Sunday, November 7 @ 10:30 am - 11:30 am

Democracy Up for Grabs

Details

Date:
Sunday, November 7
Time:
10:30 am - 11:30 am
Event Categories:
,
Join Us:
https://tinyurl.com/ESUCWorship

Venue

Online Event

Rev. Furrer, preaching on the perilous state of democratic society in the current age, how we can defend it, and what are our prospects of success?

how to attend

Bulletin

• To virtually attend, please Zoom in using room number 989 3107 9078, passcode: chalice.
• To phone into the service, call 669-900-6833, Meeting ID: 989 3107 9078.

For those joining, please mute as soon as you enter the room, so everyone can hear. Please note, the services will be recorded, but at this time, there are no plans to share the recording.

More Information

Religious Education for children and youth begins at 9:30 a.m. in the same room! Learn more here.

If you don’t have a chalice, but want to light one, check out our Making a Chalice at Home page.

Service is followed by Coffee Hour.

Children’s Story

Sermon Audio

Democracy Up for Grabs

by Rev. Dr. Stephen H. Furrer

Sermon Text

When I was a child, I walked about 2/3 of a mile to school and back home twice a day. I remember learning about our country: that it was a democracy. As we used to say on the playground: “it’s a free country. You can’t make me!” And it was understood to be a fait accompli. That America was a free country, period. The matter has been settled.

It was kind of like folks who designate really insightful people as “enlightened…” as though they had “arrived” at a certain level of consciousness—a plateau—from which there is no descent and that henceforth their lives would be free of any problems. Which is nonsense. One always has work to do on oneself.

Similarly, democracy is not something that once accomplished, has been forever achieved. No. Democracy is always up for grabs. Always in balance. Always requiring vigilance to keep it alive, healthy, and thriving. This is what I want to preach on this morning.

Our country, in the immortal words of Abraham Lincoln’s Gettysburg Address, was “conceived in liberty and dedicated to the proposition that all people are created equal.” Liberty. And equality. Two equal foundational aspects of our government. It’s a good formula. Curtail liberty or promote inequality and the government will become increasingly unstable—as we learned in the years leading up to, during, and immediately following the Civil War. Build up equality and encourage more freedom—like the period between 1933 and 1978—and we become unified as a people and strong enough to win the Cold War and the Space Race while leading a thriving global economy.

My father, a Republican businessman, used to say “a rising tide raises all ships.” This is because sharing the wealth broadly across the economy helps everyone do better—and helps the economy thrive. It was this operative default position that got America out of the depression, through the Second World War, and—with the fall of the Berlin Wall thirty-two years ago this Tuesday—into the role of supreme global superpower.
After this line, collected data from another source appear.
Relaxed surfaces of SnZn23Be8Te32 (P-42m)

Miller indices refer to the conventional cell with roughly a = 12.0 Å, c = 12.0 Å. A slab's termination, or an adsorbate's site, needn't be the most stable one. Unless it was free, the lattice is the bulk crystal's, which may come from another functional.

A (110) slab (16 Be, 2 Sn, 64 Te and 46 Zn atoms), relaxed in r2SCAN with the first 63 atoms held:
128
Lattice="12.0225 0 0 0 17.096 0 0 0 29.3304" pbc="T T F"
Te 7.458 0 11.418
Te 7.448 8.548 11.414
Zn 3.042 2.183 11.473
Zn 8.981 2.169 11.46
Zn 3.015 6.412 11.504
Zn 9.008 6.41 11.506
Te 1.453 8.548 11.47
Zn 3.015 10.684 11.504
Zn 9.008 10.686 11.506
Zn 3.042 14.913 11.473
Zn 8.981 14.927 11.46
Te 1.437 4.286 11.597
Te 7.422 4.291 11.586
Te 1.437 12.81 11.597
Te 7.422 12.805 11.586
Sn 0 0 13.642
Zn 6.011 0 13.642
Te 4.564 2.224 13.642
Te 10.417 2.523 13.642
Be 6.002 4.274 13.642
Be 12.014 4.377 13.642
Te 4.574 6.319 13.642
Te 10.569 6.375 13.642
Zn 0 8.548 13.642
Zn 6.011 8.548 13.642
Te 10.569 10.721 13.642
Te 4.574 10.777 13.642
Be 12.014 12.719 13.642
Be 6.002 12.822 13.642
Te 10.417 14.573 13.642
Te 4.564 14.872 13.642
Te 1.437 4.286 15.688
Te 7.422 4.291 15.699
Te 1.437 12.81 15.688
Te 7.422 12.805 15.699
Zn 3.042 2.183 15.812
Zn 8.981 2.169 15.825
Zn 3.015 6.412 15.781
Zn 9.008 6.41 15.779
Te 1.453 8.548 15.815
Zn 3.015 10.684 15.781
Zn 9.008 10.686 15.779
Zn 3.042 14.913 15.812
Zn 8.981 14.927 15.825
Te 7.458 0 15.867
Te 7.448 8.548 15.871
Te 1.606 0 16.165
Be 0.008 8.548 17.814
Be 6.02 0 17.917
Te 10.586 2.046 17.929
Te 4.601 2.056 17.934
Zn 0 4.274 17.916
Zn 6.011 4.274 17.916
Te 4.601 6.492 17.899
Te 10.586 6.502 17.904
Be 6.02 8.548 17.916
Te 4.601 10.604 17.899
Te 10.586 10.594 17.904
Zn 0 12.822 17.916
Zn 6.011 12.822 17.916
Te 4.601 15.04 17.934
Te 10.586 15.05 17.929
Be 0.008 0 18.019
Te 1.439 4.271 7.047
Te 7.476 4.293 7.026
Te 1.439 12.825 7.047
Te 7.476 12.803 7.026
Te 1.238 0 7.071
Te 7.244 0 7.231
Te 7.237 8.548 7.24
Te 1.194 8.548 7.26
Zn 2.598 2.083 7.765
Zn 8.605 2.114 7.787
Zn 2.575 6.449 7.803
Zn 8.62 6.456 7.806
Zn 2.575 10.647 7.803
Zn 8.62 10.64 7.806
Zn 2.598 15.013 7.765
Zn 8.605 14.982 7.787
Be 0.027 0 9.199
Zn 0.078 4.275 9.296
Zn 6.094 4.3 9.266
Zn 0.078 12.821 9.296
Zn 6.094 12.796 9.266
Be 6.025 0 9.351
Te 10.632 2.048 9.383
Te 4.637 2.075 9.361
Te 4.602 6.504 9.391
Te 10.627 6.496 9.42
Be 0.019 8.548 9.407
Be 6.015 8.548 9.359
Te 4.602 10.592 9.391
Te 10.627 10.6 9.42
Te 4.637 15.021 9.361
Te 10.632 15.048 9.383
Te 1.609 0 11.101
Te 1.464 8.548 19.836
Te 7.5 0 19.902
Te 7.501 8.548 19.906
Te 1.479 0 20.016
Zn 3.06 2.137 20.126
Zn 9.059 2.145 20.123
Te 1.477 4.274 20.1
Te 7.501 4.298 20.099
Zn 3.059 6.433 20.07
Zn 9.103 6.443 20.109
Zn 3.059 10.663 20.07
Zn 9.103 10.653 20.109
Te 1.477 12.822 20.1
Te 7.501 12.798 20.099
Zn 3.06 14.959 20.126
Zn 9.059 14.951 20.123
Zn 5.595 0 21.649
Be 11.632 4.248 21.615
Be 5.62 4.282 21.585
Zn 5.581 8.548 21.635
Be 5.62 12.814 21.585
Be 11.632 12.848 21.615
Zn 11.578 0 21.731
Te 4.518 2.268 22.323
Te 10.481 2.265 22.343
Te 4.48 6.292 22.296
Te 10.527 6.262 22.304
Te 4.48 10.804 22.296
Te 10.527 10.834 22.304
Te 4.518 14.828 22.323
Te 10.481 14.831 22.343
Sn 0.376 8.548 22.54

A (110) slab (16 Be, 2 Sn, 64 Te and 46 Zn atoms), relaxed in r2SCAN with the first 64 atoms held:
128
Lattice="12.0225 0 0 0 17.096 0 0 0 29.7277" pbc="T T F"
Sn 0 0 11.517
Zn 6.011 0 11.517
Te 4.564 2.224 11.517
Te 10.417 2.523 11.517
Be 6.002 4.274 11.517
Be 12.014 4.377 11.517
Te 4.574 6.319 11.517
Te 10.569 6.375 11.517
Zn 0 8.548 11.517
Zn 6.011 8.548 11.517
Te 10.569 10.721 11.517
Te 4.574 10.777 11.517
Be 12.014 12.719 11.517
Be 6.002 12.822 11.517
Te 10.417 14.573 11.517
Te 4.564 14.872 11.517
Te 1.437 4.286 13.562
Te 7.422 4.291 13.573
Te 1.437 12.81 13.562
Te 7.422 12.805 13.573
Te 7.458 0 13.741
Zn 3.042 2.183 13.686
Zn 8.981 2.169 13.699
Zn 3.015 6.412 13.655
Zn 9.008 6.41 13.653
Te 1.453 8.548 13.689
Te 7.448 8.548 13.745
Zn 3.015 10.684 13.655
Zn 9.008 10.686 13.653
Zn 3.042 14.913 13.686
Zn 8.981 14.927 13.699
Te 1.606 0 14.04
Be 0.008 8.548 15.688
Be 6.02 0 15.791
Te 10.586 2.046 15.803
Te 4.601 2.056 15.808
Zn 0 4.274 15.791
Zn 6.011 4.274 15.791
Te 4.601 6.492 15.774
Te 10.586 6.502 15.778
Be 6.02 8.548 15.791
Te 4.601 10.604 15.774
Te 10.586 10.594 15.778
Zn 0 12.822 15.791
Zn 6.011 12.822 15.791
Te 4.601 15.04 15.808
Te 10.586 15.05 15.803
Be 0.008 0 15.893
Te 1.606 8.548 17.542
Te 7.448 0 17.836
Te 7.458 8.548 17.84
Te 1.453 0 17.892
Zn 3.015 2.136 17.926
Zn 9.008 2.138 17.929
Zn 3.042 6.365 17.896
Zn 8.981 6.379 17.882
Zn 3.042 10.731 17.896
Zn 8.981 10.717 17.882
Zn 3.015 14.96 17.926
Zn 9.008 14.958 17.929
Te 1.437 4.262 18.019
Te 7.422 4.257 18.009
Te 1.437 12.834 18.019
Te 7.422 12.839 18.009
Te 4.579 2.034 7.058
Te 10.463 2.044 7.084
Te 10.502 6.537 7.115
Te 4.46 6.552 7.077
Te 4.46 10.544 7.077
Te 10.502 10.559 7.115
Te 4.579 15.062 7.058
Te 10.463 15.052 7.084
Be 11.591 0 7.701
Zn 5.592 4.319 7.728
Zn 5.592 12.777 7.728
Be 5.66 0 7.804
Zn 11.594 4.278 7.782
Be 5.587 8.548 7.81
Be 11.622 8.548 7.837
Zn 11.594 12.818 7.782
Te 1.609 0 8.888
Te 7.501 0 9.347
Zn 3.103 2.166 9.253
Zn 9.01 2.191 9.268
Zn 3.056 6.412 9.31
Zn 9.053 6.421 9.316
Te 1.473 8.548 9.327
Te 7.458 8.548 9.317
Zn 3.056 10.684 9.31
Zn 9.053 10.675 9.316
Zn 3.103 14.93 9.253
Zn 9.01 14.905 9.268
Te 1.485 4.274 9.524
Te 7.447 4.312 9.511
Te 1.485 12.822 9.524
Te 7.447 12.784 9.511
Te 4.589 2.226 20.048
Te 10.635 2.23 20.041
Te 4.558 6.348 20.046
Te 10.602 6.29 19.989
Te 4.558 10.748 20.046
Te 10.602 10.806 19.989
Te 4.589 14.869 20.048
Te 10.635 14.866 20.041
Zn 6.065 0 20.136
Be 0.047 4.277 20.095
Be 5.978 4.296 20.071
Zn 6.055 8.548 20.121
Be 0.047 12.819 20.095
Be 5.978 12.8 20.071
Zn 0.086 0 20.183
Sn 0.479 8.548 20.316
Zn 8.595 2.176 21.618
Zn 8.583 6.392 21.615
Zn 8.583 10.704 21.615
Zn 8.595 14.92 21.618
Zn 2.563 2.211 21.669
Zn 2.563 14.885 21.669
Zn 2.802 6.522 22.013
Zn 2.802 10.574 22.013
Te 7.224 4.283 22.176
Te 1.266 4.383 22.203
Te 1.266 12.713 22.203
Te 7.224 12.813 22.176
Te 1.448 0 22.428
Te 7.45 0 22.373
Te 7.435 8.548 22.377
Te 2.492 8.548 23.505

A (101) slab (16 Be, 2 Sn, 64 Te and 46 Zn atoms), relaxed in r2SCAN with the first 63 atoms held:
128
Lattice="12.0887 0 0 0 17.0492 0 0 0 29.3508" pbc="T T F"
Te 10.504 6.316 11.435
Te 4.488 14.832 11.407
Te 10.516 14.852 11.439
Zn 0 4.192 11.522
Zn 6.044 4.192 11.522
Te 4.508 6.306 11.469
Zn 6.043 8.461 11.528
Zn 0 12.717 11.522
Zn 6.044 12.717 11.522
Zn 6.043 16.972 11.515
Zn 12.079 16.992 11.457
Te 4.508 2.078 11.574
Te 10.504 2.068 11.608
Zn 12.079 8.441 11.586
Te 4.488 10.601 11.636
Te 10.516 10.581 11.605
Te 1.784 0.039 13.387
Te 7.611 0.017 13.648
Be 3.095 2.095 13.596
Be 8.994 2.107 13.607
Te 1.584 4.094 13.645
Te 7.581 4.128 13.635
Be 9.066 10.567 13.647
Te 7.601 12.591 13.636
Zn 3.077 14.804 13.634
Zn 9.012 14.817 13.62
Zn 3.022 6.319 13.658
Zn 9.067 6.317 13.66
Te 1.58 8.54 13.686
Te 7.62 8.535 13.654
Be 3.022 10.58 13.659
Te 1.573 12.622 13.657
Te 4.477 2.043 15.685
Te 10.305 2.304 15.664
Te 10.508 10.529 15.687
Te 4.468 10.562 15.691
Zn 0.01 4.233 15.771
Zn 6.046 4.175 15.79
Zn 0 8.431 15.784
Zn 6.044 8.431 15.784
Zn 0.01 12.629 15.797
Zn 6.046 12.687 15.777
Sn 0 16.956 15.784
Zn 6.044 16.956 15.784
Te 4.468 6.3 15.876
Te 10.508 6.333 15.881
Te 10.305 14.558 15.903
Te 4.477 14.819 15.882
Zn 9.012 2.045 17.947
Zn 3.077 2.058 17.934
Te 1.573 4.24 17.911
Te 7.601 4.271 17.931
Be 3.022 6.282 17.909
Be 9.066 6.294 17.921
Te 1.58 8.322 17.881
Te 7.62 8.327 17.914
Zn 3.022 10.543 17.91
Zn 9.067 10.545 17.907
Te 7.581 12.734 17.932
Te 1.584 12.768 17.922
Te 7.611 16.845 17.92
Be 3.095 14.767 17.972
Be 8.994 14.755 17.96
Sn 0.315 8.337 6.842
Te 4.484 2.066 7.066
Te 10.499 2.062 7.055
Te 4.45 10.582 7.099
Te 10.53 10.575 7.08
Te 4.233 6.324 7.295
Te 10.312 6.33 7.275
Te 4.261 14.839 7.256
Te 10.277 14.835 7.256
Zn 5.63 4.23 7.845
Zn 11.67 4.215 7.819
Zn 5.616 8.419 7.843
Zn 5.63 12.744 7.847
Zn 11.677 12.753 7.809
Zn 5.627 16.943 7.83
Zn 11.657 16.938 7.777
Zn 3.089 2.061 9.3
Zn 9.137 2.069 9.308
Zn 9.172 10.553 9.317
Te 1.603 16.892 9.348
Te 1.611 4.278 9.423
Te 7.674 4.296 9.413
Be 3.042 6.343 9.436
Be 9.091 6.356 9.388
Te 7.654 8.376 9.421
Zn 3.096 10.554 9.362
Te 1.61 12.789 9.419
Te 7.673 12.777 9.419
Be 3.02 14.838 9.363
Be 9.067 14.838 9.381
Te 7.659 16.894 9.418
Te 1.591 8.36 9.49
Te 1.776 16.822 18.216
Te 4.499 6.288 19.908
Te 10.567 6.284 19.892
Te 10.558 14.806 19.91
Te 4.569 14.766 19.963
Te 4.531 2.045 20.139
Te 10.56 2.009 20.091
Zn 0.05 4.152 20.109
Zn 6.104 4.183 20.145
Zn 0.064 8.413 20.082
Zn 6.091 8.407 20.109
Te 4.487 10.527 20.108
Te 10.556 10.543 20.08
Zn 0.051 12.679 20.114
Zn 6.096 16.938 20.127
Zn 6.112 12.626 20.159
Zn 0.058 16.923 20.255
Be 2.636 2.018 21.627
Be 8.685 2.02 21.595
Zn 2.584 6.29 21.643
Zn 8.666 6.284 21.641
Be 2.607 10.54 21.597
Be 8.692 10.532 21.591
Zn 2.621 14.819 21.674
Zn 8.652 14.792 21.657
Te 7.567 0.01 22.319
Te 1.494 4.03 22.312
Te 7.581 4.033 22.329
Te 1.475 8.538 22.31
Te 7.556 8.53 22.303
Te 7.584 12.528 22.345
Te 1.5 12.559 22.314
Te 1.544 0.015 22.435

Though President Washington warried of political parties, they soon came into being and have been jockeying for power ever since. James Madison, acknowledged as “father of the constitution,” worked with fellow Virginian Thomas Jefferson to unite agricultural and rural interests in opposition to the mercantile interests of the more urban, artisanal North. And they were remarkably successful, beating their rivals in all but four presidential terms between our founding and the outbreak of the Civil War, which ended the slaveocracy’s effort to impose their unequal, unfree vision of what the country’s founders had sought to establish.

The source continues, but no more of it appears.